Do pocket squares translate in the real world? Can I imagine a 20 something wearing a pocket square to lunch on a Saturday in town? I kind of can. If I had told you 18 years ago that in 9 years it would be cool to dress like a lumberjack to lunch on a Saturday in town you would have laughed. But we all lived through it.
I have been knee deep in True Style (G. Bruce Boyer, 2015) the last few days, so I sought out Mr. Boyer’s thoughts on the pocket square, and found gold. From the book:
“Problem is that one man’s ideas of coordination is another’s view of overplanned contrivance. Psychologically, accessories that are perfectly matched up tend to leave either a distinction contrived, studied impression or the complete opposite: the feeling that the man was dressed by his wife or a salesman. On the former hand, we sense vanity and wasted time before the mirror, on the latter, a childlike inability to cope. Vanity, of course, comes off worse, because it’s the striving that we see. The overly fussy concern that reveals social anxiety, a lack of self-assurance, not knowing who we are or what role we intend to play. These are psychologically deep waters, Watson, and ones any reasonable man will avoid.”

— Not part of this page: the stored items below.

First-principles data

Within B2GP-PLYP-D3(BJ)//ωB97X-D3(BJ), the gas-phase ion-pair formation e⁻ + Mo(CO)3(PF3) → Mo(CO)3⁺ + PF3⁻ + e⁻ (remark: not checked against measurements) is found to have a thermochemical threshold energy at 0 K of 10.15 eV.
wz-AlN:Sr,Si with 4.17% Sr and 4.17% Si as percentages of all cation sites (relaxed lattice parameters and positions (zero stress), one Al$_{44}$Sr$_2$Si$_2$N$_{48}$ SQS, no configurational averaging) was studied in HSE06 hybrid DFT, where its static permittivity perpendicular to c (at fixed strain) equals 8.13 and its static permittivity along c (at fixed strain) equals 10.21.
The reaction Si-C + H2O → Si-OH + H-C of one molecule with one Si-C bond in hydrogenated a-SiCN containing 21 atom % H (Si$_{46}$N$_{32}$C$_{26}$H$_{28}$ supercell) (at one 1.92 Å bond picked as typical, with the attacked Si bonded to 1 H, 1 N and 2 C, and the leaving C to 4 Si at angles of 97°, 111° and 119° to the bond) was studied in rev-vdW-DF2 on r²SCAN+rVV10 geometries (remark: barely checked against measurements; the glass is a bond-switching model; this glass's gap and easiest reactions may be those of defects; probably about 0.2 eV too low, to judge by coupled cluster on molecules), where its transition-state energy (relative to the free gas and the empty glass) equals 1.14 eV and its activation barrier (from the molecule's lowest state beside the bond) equals 1.64 eV.
Within r2SCAN meta-GGA, an O atom (bonded to 4 Zn; 3.75 Å from the defect) at an O vacancy holding two H (charge +2; as one H on metal and a hydroxyl; the missing O was bonded to 1 In and 3 Zn; nearest metals Zn at 1.9 Å, Zn at 1.9 Å, In at 2.4 Å, Zn at 2.5 Å and Zn at 3.0 Å) in a-In-Zn-O (cation ratio In:Zn = 1:3) (remark: not checked against measurements; a learned potential made the glass; without the cell's charged background, about 0.2 eV higher per unit of positive charge; with the core hole its sign may differ) is found to have an initial-state O 1s binding-energy shift (relative to its element's mean in the defect-free film) of 0.09 eV and an initial-state O 1s binding-energy shift (relative to the same atom without the defect) of -0.01 eV.
an MFM capacitor at 0 V (ferroelectric: Pca21 HfO$_2$ (111), both electrodes: N-terminated VN (111)) (single-domain slab with 6 cation planes, rock-salt-structured VN strained to match it, abrupt contacts, P = 0 for cubic fluorite) was studied in r²SCAN+rVV10 (remark: not checked against measurements), where its mean out-of-plane polar cation-anion offset in the bulk equals 0.17 Å.
Within RPBE//rev-vdW-DF2, C6* (chain) → 2 CCC* on Al-terminated RuAl(100) (chain-C6: a chain of bare carbon atoms) is found to have an activation barrier from the adsorbed reactant of 2.24 eV.
SiF on Ru/Si-terminated RuSi(110) (CsCl prototype) was studied in r²SCAN+rVV10//rev-vdW-DF2 (remark: the same calculation in rev-vdW-DF2 missed its lab check), where its formation energy (against HF(g), SiH4(g) and H2(g)) equals -1.87 eV.
A Zn atom (bonded to 4 O; 3.24 Å from the defect) at interstitial H (charge -1; as a hydroxyl; nearest metals Zn at 2.4 Å, Zn at 2.4 Å, Zn at 2.5 Å, In at 2.7 Å and Ga at 2.8 Å) in InGaZnO$_4$ (amorphous) was studied in r2SCAN meta-GGA (remark: such values missed their lab check; a learned potential made the glass; metals trap two of the electrons, and in HSE06 such forms are almost never as stable as charge +1; includes a lasting rearrangement of the glass), where its quadrupole coupling C_Q of ⁶⁷Zn equals 27.7 MHz and its field-gradient asymmetry η equals 0.71.
the reaction Co(tmeda)Cl2(g) + 4 SiH3Cl(g) → CoSi2(s) + tmeda(g) + 2 SiHCl3(g) + 5 H2(g) (tmeda: tetramethylethylenediamine) was studied in rev-vdW-DF2 (remark: this method missed its lab check, putting depositions too far uphill), where its electronic reaction energy equals -3.01 eV, its reaction free energy with each gas at 1 bar (200 °C) equals -4.56 eV, its reaction free energy with each gas at 1 bar (300 °C) equals -4.83 eV and its reaction free energy with each gas at 1 bar (400 °C) equals -5.11 eV.
Within r2SCAN meta-GGA, an O atom (neighbours Ga at 1.94 Å (which has 4 O), Zn at 2.05 Å (4 O), Zn at 2.09 Å (5 O), Zn at 2.10 Å (5 O)) in a-Ga-Zn-O (cation ratio Ga:Zn = 1:1) (quenched structure 1, no defects) (remark: not checked against measurements; a learned potential made the glass) is found to have an initial-state O 1s binding-energy shift (relative to its element's mean in the defect-free film) of 0.17 eV.
Within DFT-LDA, wz-AlN:Mg,Sn with 8.33% Mg and 8.33% Sn as percentages of all cation sites (relaxed lattice parameters and positions (zero stress), one Al$_{40}$Mg$_4$Sn$_4$N$_{48}$ SQS, no configurational averaging) is found to have a longitudinal sound speed along c at open circuit of 9.80 km/s.
Within r²SCAN+rVV10, a single Ti adatom on the Ta(110) surface (remark: this method missed its lab check on metal adatoms; functionals disagree on its spin) is found to have an adsorption energy from the free atom (negative if bound) of -4.652 eV.
Within ωB97X-D3(BJ), the gas-phase oxidative addition Ru(Me-amd)2(CO) + HCl → RuH(Me-amd)2Cl(CO) (Me-amd: N,N'-dimethylacetamidinate) (remark: a species has a lower, rearranged form) is found to have a Cl-H distance (broken bond, in the product) of 3.57 Å, a Cl-H Mayer bond order (broken bond, in the product) of 0.00, a Ru-Cl distance (new bond in the product) of 2.42 Å, a Ru-Cl Mayer bond order (new bond in the product) of 0.79, a Ru-H distance (new bond in the product) of 1.54 Å and a Ru-H Mayer bond order (new bond in the product) of 0.80.
Within r2SCAN meta-GGA, Si substituting for Sc at the coincidence interface of Al3Sc(111) with Ru(0001) (one solute atom per 0.87 nm², matched at 3:13 surface cells, rotated by 16.1°, Ru strained by 2.7% and 2.7%) (remark: this method missed its lab check; an idealized interface, with no sites tried inside the Ru; the conductor would break within itself first) is found to have a Rice-Wang change in the work of separation per solute atom (negative if embrittling) (solute on the Al3Sc fracture surface) of 0.93 eV and a change in the work of separation per area (solute on the Al3Sc fracture surface) of 0.17 J/m².
Within rev-vdW-DF2, OH-covered Mo(111) (slab area 1.2 × 10⁻¹⁴ cm² per cell) (remark: at best metastable in rev-vdW-DF2) is found to have a work function (13.3 per nm²) of 3.95 eV and a mean Bader charge per adsorbate (13.3 per nm²) of -0.59 e.
Within PBEsol on HSE06 geometries, a P substitutional on Al in wurtzite aluminum nitride (charge -1, spin 1/2, about Cs symmetry, nucleus: Al with 4 N at 1.87 to 1.90 Å, 5.81 Å from the atom with the most spin, mean of 2 alike) (remark: this charge is never the stable one) is found to have a quadrupole coupling eQVzz/h of ²⁷Al of 1.96 MHz and a net spin on the atom (in its Voronoi cell) of 0.003 electrons.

“Proper business dress in particular should aim for approachable dignity rather than flamboyance.”
Dignity. I knew I came to the right place.
To try this out, I went to in two different directions. First, from designer Kent Wang, the basic white linen pocket square, which you can check out and buy here.
And show in an application here:
I wore this in two ways, first, with a navy suit, as shown. It felt right, not overdone, something I can pull off. No one said anything, but I just felt that much more dressed. I also wore it with a patterned sport coat. That was a mistake. It felt very contrived. In that regard, pocket squares are like first kisses, never a good idea if they feel forced.
The second one I tried was a completely different story. Also from Mr. Wang’s website, you can see it here.
From the site, two applications:
The piece is art. So much so that I struggled with concealing most of it. But then it occurred to me that that is the point of it. The message is tip-of-the-iceberg-if-you-like-what-you-see. And that, folks is a nice message to send. When I wore it, with a gray suit as suggested, I got more than a few compliments. Ok, two were of the I-wish-more-men-dressed-nicely variety, but they still count. One should not dress for compliments. Ever. On the other hand, feedback is how we learn.
How you fold the pocket square is as individual as how you tie your tie, there are a few acceptable choices, and a few unacceptable ones. But the takeaway is this, if you are going to go to the trouble of expressing dignity through what you choose to wear, consider an accessory that is a rounding error compared to everything else you are buying, but serves as an exclamation point you have to squint a little to see.